Task statement:
Lines below that hold the word "value" must be copied in full.

---- Records to process

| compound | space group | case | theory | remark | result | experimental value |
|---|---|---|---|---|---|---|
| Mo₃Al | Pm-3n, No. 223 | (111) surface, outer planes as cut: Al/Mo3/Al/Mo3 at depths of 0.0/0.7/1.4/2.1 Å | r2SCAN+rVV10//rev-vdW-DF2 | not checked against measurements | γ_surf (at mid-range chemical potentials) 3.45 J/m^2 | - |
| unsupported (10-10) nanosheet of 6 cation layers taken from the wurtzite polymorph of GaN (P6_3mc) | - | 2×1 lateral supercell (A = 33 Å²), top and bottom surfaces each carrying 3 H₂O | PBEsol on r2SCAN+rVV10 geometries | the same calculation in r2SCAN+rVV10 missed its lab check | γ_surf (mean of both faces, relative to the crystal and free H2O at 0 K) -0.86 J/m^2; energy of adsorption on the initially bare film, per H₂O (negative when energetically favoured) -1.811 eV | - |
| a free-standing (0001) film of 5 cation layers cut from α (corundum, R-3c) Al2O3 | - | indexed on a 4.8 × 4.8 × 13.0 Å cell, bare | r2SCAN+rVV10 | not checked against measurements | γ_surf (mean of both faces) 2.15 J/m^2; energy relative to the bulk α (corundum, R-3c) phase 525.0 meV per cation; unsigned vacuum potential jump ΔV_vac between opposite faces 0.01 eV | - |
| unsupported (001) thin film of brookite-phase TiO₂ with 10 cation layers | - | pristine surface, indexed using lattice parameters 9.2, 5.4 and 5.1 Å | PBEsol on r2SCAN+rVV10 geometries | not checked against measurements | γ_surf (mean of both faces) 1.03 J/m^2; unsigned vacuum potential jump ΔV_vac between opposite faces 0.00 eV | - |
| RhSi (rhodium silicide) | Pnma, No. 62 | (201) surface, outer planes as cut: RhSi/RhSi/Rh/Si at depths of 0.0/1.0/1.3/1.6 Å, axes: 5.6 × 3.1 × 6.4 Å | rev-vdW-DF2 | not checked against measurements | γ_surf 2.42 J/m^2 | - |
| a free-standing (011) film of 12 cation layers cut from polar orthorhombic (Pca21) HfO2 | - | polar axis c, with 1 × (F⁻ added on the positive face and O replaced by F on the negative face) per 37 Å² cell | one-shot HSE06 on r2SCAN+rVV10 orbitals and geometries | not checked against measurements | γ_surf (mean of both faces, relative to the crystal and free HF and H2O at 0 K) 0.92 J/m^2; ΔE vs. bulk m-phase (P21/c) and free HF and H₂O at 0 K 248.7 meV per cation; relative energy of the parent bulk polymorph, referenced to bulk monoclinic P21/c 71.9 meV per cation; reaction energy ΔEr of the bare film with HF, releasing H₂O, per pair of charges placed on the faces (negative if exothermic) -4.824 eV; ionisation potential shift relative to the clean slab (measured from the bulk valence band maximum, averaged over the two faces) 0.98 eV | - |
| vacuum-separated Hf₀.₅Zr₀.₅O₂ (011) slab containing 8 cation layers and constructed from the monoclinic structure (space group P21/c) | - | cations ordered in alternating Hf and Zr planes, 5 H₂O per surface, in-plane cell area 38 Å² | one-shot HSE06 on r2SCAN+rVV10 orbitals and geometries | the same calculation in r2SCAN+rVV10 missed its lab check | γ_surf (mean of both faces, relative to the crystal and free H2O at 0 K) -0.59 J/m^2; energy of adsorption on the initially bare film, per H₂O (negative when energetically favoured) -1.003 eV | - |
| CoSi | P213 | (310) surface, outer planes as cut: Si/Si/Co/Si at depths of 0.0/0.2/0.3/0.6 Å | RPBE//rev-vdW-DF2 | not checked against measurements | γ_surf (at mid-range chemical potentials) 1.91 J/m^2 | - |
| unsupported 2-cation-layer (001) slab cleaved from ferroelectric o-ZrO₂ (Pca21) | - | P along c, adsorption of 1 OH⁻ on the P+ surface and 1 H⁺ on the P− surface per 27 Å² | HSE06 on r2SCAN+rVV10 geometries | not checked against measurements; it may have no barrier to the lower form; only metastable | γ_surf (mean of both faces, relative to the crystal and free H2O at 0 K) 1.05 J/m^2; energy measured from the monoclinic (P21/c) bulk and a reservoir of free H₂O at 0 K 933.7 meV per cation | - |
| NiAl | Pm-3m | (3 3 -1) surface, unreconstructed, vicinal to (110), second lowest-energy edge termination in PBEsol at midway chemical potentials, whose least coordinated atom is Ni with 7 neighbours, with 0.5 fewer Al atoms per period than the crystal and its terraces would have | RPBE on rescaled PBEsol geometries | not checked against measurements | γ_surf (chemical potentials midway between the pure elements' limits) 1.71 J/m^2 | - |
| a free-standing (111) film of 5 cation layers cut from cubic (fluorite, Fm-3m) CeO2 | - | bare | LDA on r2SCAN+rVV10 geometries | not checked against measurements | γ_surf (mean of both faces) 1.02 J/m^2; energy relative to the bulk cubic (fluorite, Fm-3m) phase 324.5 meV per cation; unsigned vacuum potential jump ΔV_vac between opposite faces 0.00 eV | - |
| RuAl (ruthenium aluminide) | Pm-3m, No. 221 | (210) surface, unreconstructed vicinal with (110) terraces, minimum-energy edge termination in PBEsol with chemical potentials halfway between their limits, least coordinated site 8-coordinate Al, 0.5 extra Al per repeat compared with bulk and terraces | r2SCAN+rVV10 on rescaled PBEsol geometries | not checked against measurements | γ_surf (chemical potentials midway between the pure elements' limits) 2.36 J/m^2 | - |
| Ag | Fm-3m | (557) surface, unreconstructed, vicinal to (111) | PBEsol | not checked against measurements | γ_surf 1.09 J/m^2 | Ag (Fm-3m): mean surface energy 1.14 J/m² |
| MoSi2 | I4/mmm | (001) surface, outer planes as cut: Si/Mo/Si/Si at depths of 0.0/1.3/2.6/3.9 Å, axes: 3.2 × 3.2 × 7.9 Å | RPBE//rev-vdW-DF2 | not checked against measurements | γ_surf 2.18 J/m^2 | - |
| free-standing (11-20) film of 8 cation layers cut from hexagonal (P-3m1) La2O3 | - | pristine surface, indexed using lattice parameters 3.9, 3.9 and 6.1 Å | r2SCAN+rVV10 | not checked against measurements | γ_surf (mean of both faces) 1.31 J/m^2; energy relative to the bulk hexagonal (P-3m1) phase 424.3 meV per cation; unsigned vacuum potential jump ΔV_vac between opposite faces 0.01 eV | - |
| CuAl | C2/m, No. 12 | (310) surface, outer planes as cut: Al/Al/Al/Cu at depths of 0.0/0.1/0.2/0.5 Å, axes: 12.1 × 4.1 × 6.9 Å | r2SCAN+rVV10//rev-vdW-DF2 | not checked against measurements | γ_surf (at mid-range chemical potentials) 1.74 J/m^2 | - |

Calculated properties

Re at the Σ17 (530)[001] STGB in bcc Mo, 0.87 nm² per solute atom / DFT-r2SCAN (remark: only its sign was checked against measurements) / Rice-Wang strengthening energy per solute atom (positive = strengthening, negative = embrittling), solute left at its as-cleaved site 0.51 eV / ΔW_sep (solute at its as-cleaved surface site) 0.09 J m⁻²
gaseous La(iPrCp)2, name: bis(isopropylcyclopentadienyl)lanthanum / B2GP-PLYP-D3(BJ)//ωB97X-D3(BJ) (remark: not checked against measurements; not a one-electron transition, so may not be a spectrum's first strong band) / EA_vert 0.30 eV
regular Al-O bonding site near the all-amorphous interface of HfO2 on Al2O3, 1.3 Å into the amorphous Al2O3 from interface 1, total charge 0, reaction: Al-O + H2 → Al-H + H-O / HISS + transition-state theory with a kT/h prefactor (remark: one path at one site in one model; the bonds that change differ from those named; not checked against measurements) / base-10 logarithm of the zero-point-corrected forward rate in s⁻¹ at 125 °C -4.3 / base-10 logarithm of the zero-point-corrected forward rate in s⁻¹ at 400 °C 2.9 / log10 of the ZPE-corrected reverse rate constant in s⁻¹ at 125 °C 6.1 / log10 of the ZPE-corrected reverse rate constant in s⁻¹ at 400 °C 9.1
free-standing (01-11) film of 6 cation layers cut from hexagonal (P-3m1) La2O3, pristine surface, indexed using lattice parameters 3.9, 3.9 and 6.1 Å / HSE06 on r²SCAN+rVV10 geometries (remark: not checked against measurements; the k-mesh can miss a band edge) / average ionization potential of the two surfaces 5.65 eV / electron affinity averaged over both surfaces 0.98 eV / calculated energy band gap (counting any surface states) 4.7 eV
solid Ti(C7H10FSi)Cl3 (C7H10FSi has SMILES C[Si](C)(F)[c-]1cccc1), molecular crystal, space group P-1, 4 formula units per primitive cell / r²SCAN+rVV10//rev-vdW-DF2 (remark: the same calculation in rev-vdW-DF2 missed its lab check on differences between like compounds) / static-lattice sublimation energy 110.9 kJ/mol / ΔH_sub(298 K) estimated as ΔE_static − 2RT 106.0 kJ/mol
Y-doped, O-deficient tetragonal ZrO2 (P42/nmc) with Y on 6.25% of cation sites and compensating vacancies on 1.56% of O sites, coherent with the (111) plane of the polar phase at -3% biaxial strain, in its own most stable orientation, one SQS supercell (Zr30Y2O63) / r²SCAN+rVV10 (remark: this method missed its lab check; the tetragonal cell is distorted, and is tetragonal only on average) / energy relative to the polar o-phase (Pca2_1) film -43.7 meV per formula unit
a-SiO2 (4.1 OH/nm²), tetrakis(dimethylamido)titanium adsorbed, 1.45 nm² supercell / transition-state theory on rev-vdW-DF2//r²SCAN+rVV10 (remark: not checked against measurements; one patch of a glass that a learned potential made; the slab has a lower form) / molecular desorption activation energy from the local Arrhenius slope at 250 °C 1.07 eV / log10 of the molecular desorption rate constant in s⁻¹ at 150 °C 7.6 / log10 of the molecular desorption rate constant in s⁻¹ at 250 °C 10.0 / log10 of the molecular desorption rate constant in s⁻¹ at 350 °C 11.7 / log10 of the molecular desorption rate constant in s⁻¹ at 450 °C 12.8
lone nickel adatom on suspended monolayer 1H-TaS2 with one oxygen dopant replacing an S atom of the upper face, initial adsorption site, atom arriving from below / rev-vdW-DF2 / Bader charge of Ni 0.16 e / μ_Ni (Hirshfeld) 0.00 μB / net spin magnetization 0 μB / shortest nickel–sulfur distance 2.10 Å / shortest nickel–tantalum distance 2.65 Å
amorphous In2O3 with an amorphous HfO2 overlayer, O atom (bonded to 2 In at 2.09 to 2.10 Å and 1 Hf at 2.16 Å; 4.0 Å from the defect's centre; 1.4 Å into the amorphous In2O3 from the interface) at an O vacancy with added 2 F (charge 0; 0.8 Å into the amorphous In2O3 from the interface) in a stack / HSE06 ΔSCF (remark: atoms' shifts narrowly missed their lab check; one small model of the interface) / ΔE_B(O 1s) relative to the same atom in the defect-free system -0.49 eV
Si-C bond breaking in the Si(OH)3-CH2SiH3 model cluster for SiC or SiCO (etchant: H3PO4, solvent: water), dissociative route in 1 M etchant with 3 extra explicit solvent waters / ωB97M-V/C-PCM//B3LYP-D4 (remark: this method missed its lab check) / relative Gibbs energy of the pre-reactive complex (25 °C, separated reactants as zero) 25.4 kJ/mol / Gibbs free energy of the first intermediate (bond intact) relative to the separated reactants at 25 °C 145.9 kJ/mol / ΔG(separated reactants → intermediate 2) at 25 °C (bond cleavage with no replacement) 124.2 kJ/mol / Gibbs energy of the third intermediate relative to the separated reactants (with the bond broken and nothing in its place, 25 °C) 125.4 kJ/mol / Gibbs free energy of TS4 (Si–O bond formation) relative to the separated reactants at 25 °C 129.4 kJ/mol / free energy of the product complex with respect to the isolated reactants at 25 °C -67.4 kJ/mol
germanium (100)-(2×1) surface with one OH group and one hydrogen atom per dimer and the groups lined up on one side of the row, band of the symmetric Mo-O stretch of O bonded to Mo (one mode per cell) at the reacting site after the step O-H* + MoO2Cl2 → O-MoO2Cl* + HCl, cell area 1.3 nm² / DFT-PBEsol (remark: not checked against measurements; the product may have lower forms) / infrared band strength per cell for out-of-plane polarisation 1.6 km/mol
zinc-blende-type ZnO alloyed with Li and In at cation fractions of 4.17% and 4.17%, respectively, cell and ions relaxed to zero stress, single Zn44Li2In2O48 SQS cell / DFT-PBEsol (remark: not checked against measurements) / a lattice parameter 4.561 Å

--------
---- Records to process

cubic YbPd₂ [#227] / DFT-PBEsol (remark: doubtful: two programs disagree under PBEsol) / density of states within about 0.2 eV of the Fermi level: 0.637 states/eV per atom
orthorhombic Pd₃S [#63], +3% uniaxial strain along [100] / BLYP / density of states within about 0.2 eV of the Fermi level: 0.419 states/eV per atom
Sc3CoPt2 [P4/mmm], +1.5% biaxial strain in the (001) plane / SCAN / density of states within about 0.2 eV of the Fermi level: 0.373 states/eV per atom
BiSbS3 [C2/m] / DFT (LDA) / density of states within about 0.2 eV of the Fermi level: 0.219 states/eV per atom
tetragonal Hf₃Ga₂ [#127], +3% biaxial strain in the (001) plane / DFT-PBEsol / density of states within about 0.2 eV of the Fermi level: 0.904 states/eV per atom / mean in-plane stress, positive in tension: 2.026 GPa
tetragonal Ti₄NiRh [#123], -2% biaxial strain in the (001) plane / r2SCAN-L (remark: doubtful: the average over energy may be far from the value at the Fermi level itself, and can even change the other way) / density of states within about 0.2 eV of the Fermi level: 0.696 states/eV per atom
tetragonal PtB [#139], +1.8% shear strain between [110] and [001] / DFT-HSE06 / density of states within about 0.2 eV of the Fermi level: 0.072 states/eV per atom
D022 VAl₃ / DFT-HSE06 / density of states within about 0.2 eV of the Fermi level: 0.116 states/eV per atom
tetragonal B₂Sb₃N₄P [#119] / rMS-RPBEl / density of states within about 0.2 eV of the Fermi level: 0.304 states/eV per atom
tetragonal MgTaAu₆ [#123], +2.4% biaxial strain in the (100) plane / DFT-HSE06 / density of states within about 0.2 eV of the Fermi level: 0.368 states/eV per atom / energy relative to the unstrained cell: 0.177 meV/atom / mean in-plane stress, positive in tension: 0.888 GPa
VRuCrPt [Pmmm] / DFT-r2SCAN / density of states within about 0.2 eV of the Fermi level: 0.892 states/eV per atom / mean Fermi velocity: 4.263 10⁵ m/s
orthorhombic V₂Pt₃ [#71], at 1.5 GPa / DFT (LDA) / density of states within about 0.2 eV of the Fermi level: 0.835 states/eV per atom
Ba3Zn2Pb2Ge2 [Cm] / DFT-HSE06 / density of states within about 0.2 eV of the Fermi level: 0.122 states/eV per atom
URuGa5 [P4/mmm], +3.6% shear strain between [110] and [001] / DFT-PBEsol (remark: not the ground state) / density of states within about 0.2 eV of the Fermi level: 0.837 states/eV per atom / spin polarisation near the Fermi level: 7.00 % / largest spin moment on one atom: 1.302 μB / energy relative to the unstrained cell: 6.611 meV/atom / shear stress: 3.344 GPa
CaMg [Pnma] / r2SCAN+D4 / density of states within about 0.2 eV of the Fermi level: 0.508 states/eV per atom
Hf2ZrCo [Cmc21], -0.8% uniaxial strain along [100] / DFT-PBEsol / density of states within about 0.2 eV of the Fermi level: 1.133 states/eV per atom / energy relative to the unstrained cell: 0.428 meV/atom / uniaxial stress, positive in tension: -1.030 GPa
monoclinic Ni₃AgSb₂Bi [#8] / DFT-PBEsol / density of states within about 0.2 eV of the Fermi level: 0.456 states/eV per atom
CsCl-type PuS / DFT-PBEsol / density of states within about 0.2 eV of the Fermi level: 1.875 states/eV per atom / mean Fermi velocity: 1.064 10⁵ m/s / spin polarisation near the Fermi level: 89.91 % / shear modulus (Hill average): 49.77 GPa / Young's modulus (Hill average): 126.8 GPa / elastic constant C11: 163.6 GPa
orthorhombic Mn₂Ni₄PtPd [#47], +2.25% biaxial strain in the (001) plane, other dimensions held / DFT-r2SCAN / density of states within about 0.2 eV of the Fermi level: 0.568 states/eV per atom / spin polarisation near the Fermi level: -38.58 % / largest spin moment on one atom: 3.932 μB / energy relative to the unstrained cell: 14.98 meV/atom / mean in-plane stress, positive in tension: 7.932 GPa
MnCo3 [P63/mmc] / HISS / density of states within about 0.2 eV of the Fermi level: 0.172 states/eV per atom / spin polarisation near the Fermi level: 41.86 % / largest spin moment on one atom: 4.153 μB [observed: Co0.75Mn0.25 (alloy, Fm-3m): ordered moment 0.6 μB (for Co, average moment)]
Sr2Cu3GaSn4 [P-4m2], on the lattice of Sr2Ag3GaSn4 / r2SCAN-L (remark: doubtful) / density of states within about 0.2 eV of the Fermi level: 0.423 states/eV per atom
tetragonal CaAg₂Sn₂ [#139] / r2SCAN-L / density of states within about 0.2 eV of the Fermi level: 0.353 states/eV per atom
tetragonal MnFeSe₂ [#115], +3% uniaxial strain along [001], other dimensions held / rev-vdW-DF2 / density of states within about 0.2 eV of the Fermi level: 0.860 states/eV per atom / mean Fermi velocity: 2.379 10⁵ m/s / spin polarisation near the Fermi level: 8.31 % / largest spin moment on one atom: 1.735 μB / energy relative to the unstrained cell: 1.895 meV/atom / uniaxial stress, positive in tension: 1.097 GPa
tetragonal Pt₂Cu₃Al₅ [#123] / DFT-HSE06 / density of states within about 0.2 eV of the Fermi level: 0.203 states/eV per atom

--------

Output for this task:
| compound | space group | case | theory | remark | result | experimental value |
tetragonal Ti₄NiRh [#123], -2% biaxial strain in the (001) plane / r2SCAN-L (remark: doubtful: the average over energy may be far from the value at the Fermi level itself, and can even change the other way) / density of states within about 0.2 eV of the Fermi level: 0.696 states/eV per atom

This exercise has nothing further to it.